Notice I used the word "we". A second part of me wanted this blog to be about the bellowing and ranting of a passionate fan. A way of professing my love for New Zealand Cricket, of being the trumpeting supporter, the fool on the hill. An outlet for my partisanship. Again, my lack of conviction makes me unable to be outwardly brazen in my support, no matter what. "Giving it back", Aussie style, has never been my thing. It makes the apparent no-brainer of supporting your team seem like an an exercise in self-consciousness. I am not an exhibitionist; nor do I wear my beliefs on my sleeve. I am unwavering in my support, but I can hardly carry it off. Self deprecation, irony and (for better or worse) humility seem to be traits I am stuck with. This lack of bloody mindedness may tell its own story.

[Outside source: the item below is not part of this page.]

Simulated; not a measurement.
{"formula": "Rb2GdYSe4", "space_group": "P-3m1", "property": "relaxed structure and formation energy", "method": {"name": "r²SCAN+rVV10", "program": "dft"}, "notes": ["A learned potential took the relaxation's first steps, and DFT finished it. No distortion of lower symmetry was looked for, except any that an order of spins or orbitals brings, so the crystal may be unstable against one.", "The hull is built from a list of measured and predicted phases of these elements, in the same method. Most of those were relaxed by a learned potential and then loosely by DFT, which in a few left the potential's cell as it was.", "In our tests the cohesive energies of 22 transition metals missed by 0.4 eV per atom on average, and a compound carries its elements' errors in proportion.", "A label such as Se1 counts that element's sites, in the structure's order.", "Our list of phases has no other structure of this formula, so none was compared.", "Its gap is called direct or indirect in the zone of the magnetic cell, which is twice as large as the crystal's primitive cell and folds its bands.", "The gap in r²SCAN+rVV10 is typically 20 to 30% too narrow, by our tests.", "r²SCAN+rVV10 can choose the wrong magnetic order, or give one to a crystal that really has none."], "values": {"formation_energy_eV_per_atom": -2.023, "energy_above_hull_meV_per_atom": 2, "cohesive_energy_eV_per_atom": 4.66, "band_gap_eV": 2.32, "gap_is_direct": true, "least_direct_gap_eV": 2.32, "density_g_per_cm3": 5.0, "volume_Å3_per_atom": 30.43, "magnetic_order": "antiferromagnetic", "kind_of_order_is_decided_in_this_method": true, "net_moment_μB_per_formula_unit": 0.0, "dimensions_of_bonding": 3, "is_polar": false, "nearest_neighbours_Å": {"Y–Se": 2.89, "Gd–Se": 2.9, "Rb–Se": 3.41}, "neighbours": {"Rb": "6 Se at 3.41 Å [RbSe₆ trigonal prism]", "Gd": "6 Se at 2.90 Å [GdSe₆ octahedron, angles 87 to 93°]", "Y": "6 Se at 2.89 Å [YSe₆ octahedron, angles 86 to 94°]", "Se1": "3 Y at 2.89 Å and 3 Rb at 3.41 Å", "Se2": "3 Gd at 2.90 Å and 3 Rb at 3.41 Å"}, "lowest_mixture_of_other_formulas": [{"formula": "RbGdSe2", "space_group": "R-3m", "share_of_atoms": 0.5, "formation_energy_eV_per_atom": -2.008, "structure_is_from": "the Materials Project"}, {"formula": "RbYSe2", "space_group": "R-3m", "share_of_atoms": 0.5, "formation_energy_eV_per_atom": -2.043, "structure_is_by_analogy": true}], "energy_above_that_mixture_meV_per_atom": 2}, "structure": {"cell": {"a": 4.215, "c": 15.823}, "sites": [["Rb", "2d", "1/3", "2/3", 0.2509], ["Gd", "1a", 0, 0, 0], ["Y", "1b", 0, 0, 0.5], ["Se", "2d", "1/3", "2/3", 0.5983], ["Se", "2d", "1/3", "2/3", 0.8999]], "relaxed_in": "r²SCAN+rVV10", "before_relaxation": {"source": "a calculated one from the Open Quantum Materials Database", "space_group": "P-3m1", "cell": {"a": 4.249, "c": 15.988}, "sites": [["Rb", "2d", "1/3", "2/3", 0.2501], ["Gd", "1a", 0, 0, 0], ["Y", "1b", 0, 0, 0.5], ["Se", "2d", "1/3", "2/3", 0.5981], ["Se", "2d", "1/3", "2/3", 0.901]]}}, "notes_on_the_results": {"notes": ["Through its 6 Se, Gd shares edges with 6 Gd. Through its 6 Se, Y shares edges with 6 Y. That count leaves out Rb.", "The formation energy is relative to bcc Rb, ferromagnetic hcp Gd, hcp Y (ferromagnetic in r²SCAN+rVV10, unlike the real metal; the moments lower that metal by about 40 meV per Y atom) and trigonal Se."], "on_the_method": {"known_error": "On compounds with a large volume per atom in our tests, it missed measured formation enthalpies by 0.06 eV per atom and volumes by 1.7% on average. Its competing phases and elements may have used any of our builds. Put on one zero, their energies agreed within 0.13 meV per atom in nine of ten, but about one magnetic run in fifty ended in another state."}}, "run_times": {"relaxation_and_ground_state": ["The learned potential PET-OMat, first guess at the structure, which DFT may not use (8 atoms): 9 s on 4 vCPUs (AMD EPYC).", "r²SCAN+rVV10 single point, 5 runs (spin-polarised): from 13 s (8 atoms, 72 k-points, light settings) to 28 s (8 atoms, 225 k-points) on 4 vCPUs (Intel Xeon), summing to 99 s.", "r²SCAN+rVV10 single point, 5 runs (spin-polarised): from 7 s (16 atoms, 36 k-points, light settings) to 79 s (16 atoms, 144 k-points) on 16 vCPUs, summing to 2.9 min.", "r²SCAN+rVV10 relaxation (8 atoms, 72 k-points, spin-polarised, 5 steps): 10 s on 16 vCPUs (Intel Xeon).", "r²SCAN+rVV10 single point with band energies, 2 runs (16 atoms, 144 k-points, spin-polarised): 35 s (bands at 33 k-points) and 46 s (bands at 50 k-points) on 16 vCPUs.", "Together these used 78 vCPU-minutes."]}}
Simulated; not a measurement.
{"formula": "YTiGe", "space_group": "P4/nmm", "property": "optical response and colour of a metal", "method": {"name": "r²SCAN", "program": "dft", "known_error": "In our tests on 21 metals, its reflectance near 633 nm missed the measured one by 4 percentage points in the median, but by 19 to 28 in copper, TiN and AuAl₂, and in an earlier test by 38 in VN."}, "notes": ["The spectrum is that of independent particles, without local fields or spin–orbit coupling. The free electrons' damping isn't calculated, but taken as 0.1 eV. The transitions between bands are smeared by 0.1 eV, and their lifetimes, which would smooth peaks and dips, are left out.", "A reflectance is a flat surface's at normal incidence, and the colour is that of its mirror reflection in daylight. They and ε are means over polarisations. The film is free-standing and has that mean ε, and the sunlight is AM1.5G. The sphere is far smaller than the wavelength, and a value for a range is a mean over photon energy. The dip is the lowest clear local minimum from 390 to 750 nm, and its place is only rough.", "These are the figures of the magnetic order that is given, and can change much with that order. The plasma energy and colour can be far off if the moments are false.", "The lowest plasmon is taken as the first energy at which ε₁ rises through zero with an ε₂ under 2, or under 5 if that zero is sharp. The strongest peak of energy loss can lie far higher. Over 8 eV ε₁ often grazes zero, so the plasmon can be many eV wide, and another zero could have counted. Its energy hasn't been tested against measurement.", "The remaining notes are on the crystal's structure and ground state.", "r²SCAN can give a metal moments that are too large, or that the real one lacks, and can choose the wrong order."], "structure": {"origin_choice": 2, "cell": {"a": 4.044, "c": 7.738}, "sites": [["Y", "2c", 0.25, 0.25, 0.3481], ["Ti", "2a", 0.75, 0.25, 0], ["Ge", "2c", 0.25, 0.25, 0.7593]], "relaxed_in": "r²SCAN", "starting_structure": "a measured one from the Crystallography Open Database"}, "values": {"unscreened_plasma_energy_of_free_electrons_eV": 2.79, "least_unscreened_plasma_energy_over_polarisations_eV": 1.72, "polarisation_of_plasmon_and_onset": "across c", "lowest_plasmon_eV": 15.46, "interband_onset_eV": null, "reflectance_percent": {"450 nm": 51, "550 nm": 45, "633 nm": 47, "650 nm": 46}, "permittivity_at_633_nm": {"ε1": 9.9, "ε2": 19}, "dip_in_reflectance": {"wavelength_nm": 720, "reflectance_percent": 41}, "interband_ε2": {"0.5 eV": 14, "0.75 eV": 15, "1 eV": 16, "1.25 eV": 22, "1.5 eV": 18, "2 eV": 19, "3 eV": 12, "5 eV": 8.2}, "colour_CIELAB": {"L*": 74, "a*": 3, "b*": -5, "C*": 5}, "sunlight_absorbed_by_an_opaque_piece_percent": 53, "daylight_through_a_10_nm_film_percent": 26, "width_of_hyperbolic_range_eV": 0.0, "absorption_of_a_small_sphere_in_water_um2_per_um3": {"400 to 700 nm": 14, "700 to 1350 nm": 5.4}, "mean_interband_ε2_from_800_to_2500_nm": 17}, "ground_state": {"method": "r²SCAN", "program": "dft", "energy_above_hull_meV_per_atom": 0, "magnetic_order": "ferromagnetic"}, "notes_on_the_results": {"notes": ["The free electrons' plasma energy is 2.79 eV (3.2 across c and 1.7 along c). The plasmon is given for light polarised across c, where the crystal conducts best. That polarisation's ε₁ first rises through zero at 0.63 eV, but with an ε₂ of 19 that is too damped to count as a plasmon. The lowest zero that is sharp, or has little loss, is the plasmon at 15.46 eV.", "Up to 8 eV, the mean ε₂ of the transitions between bands has local peaks of 22 at 1.3 eV, 20 at 2.6 eV and 9.6 at 6.7 eV. For light polarised across c, the ε₂ of the transitions between bands is already over 1 at 0.3 eV, the lowest energy that is looked at, so no onset is given. A clear window, in which it stays under 1 just above the plasmon, is looked for only where the plasmon lies under 5 eV.", "At 633 nm, depending on the polarisation, it reflects 49% across c and 44% along c, a contrast of 5 points.", "Between 0.5 and 5 eV, a small sphere of it in water absorbs with its most prominent peak at 1.64 eV, where its cross-section for each volume is 8.5 μm² per μm³ and ε is 2.1 + 13i for the polarisation that absorbs most. By 5 eV that cross-section has risen further, to 50. The sphere's plasmon needs ε₁ near −3.5 and a small ε₂.", "From 2.64 eV to 3.27 eV, ε₁ is negative for one polarisation and positive for another, and that is the widest of several such stretches. But to count as hyperbolic it has to be larger in size than ε₂ in both, and no such range is 0.05 eV wide. Within that stretch it comes nearest at 3.16 eV, where ε is −1.1 + 10i across c and 0.94 + 9.1i along c."]}, "run_times": {"this_property": ["r²SCAN single point with independent-particle optics (6 atoms, 784 k-points, 57 empty bands, spin-polarised): 85 min on 4 vCPUs (AMD EPYC)."]}}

A third angle manages to further undermine the 'passion' I had just talked about. Often, I have this desire to make the blog cricket-centric, as opposed to New Zealand-specific. I love the game, and this is where my streak of goddamn political correctness takes over. Sometimes I think it's for the best if I just go ahead writing opinionated yet objective articles on cricket around the world. Enough of playing the supporter, I am merely an observer of both beauty and beast. The paradox of such a statement is that I am trying to widen the scope of my blog and it therefore becomes more ambitious. This is probably a mansifestation of the pseudo-intellectual in me. Maybe I had envisioned a potential audience for this blog, and the fact that I sometimes write for other and not myself is starting to influence the course of events on it. Confused? Quite simply, the author is the blog's own worst enemy. But it is no use wishing the blog and its author are anything but what they are.
Look again at the opening line of this post. Despite (or because of) my lack of conviction, I hope the blog will roll on. Moral of the story? It ain't easy supporting your team. It ain't easy being a cricket fan. It ain't easy having a blog. It ain't easy having too much time on your hands.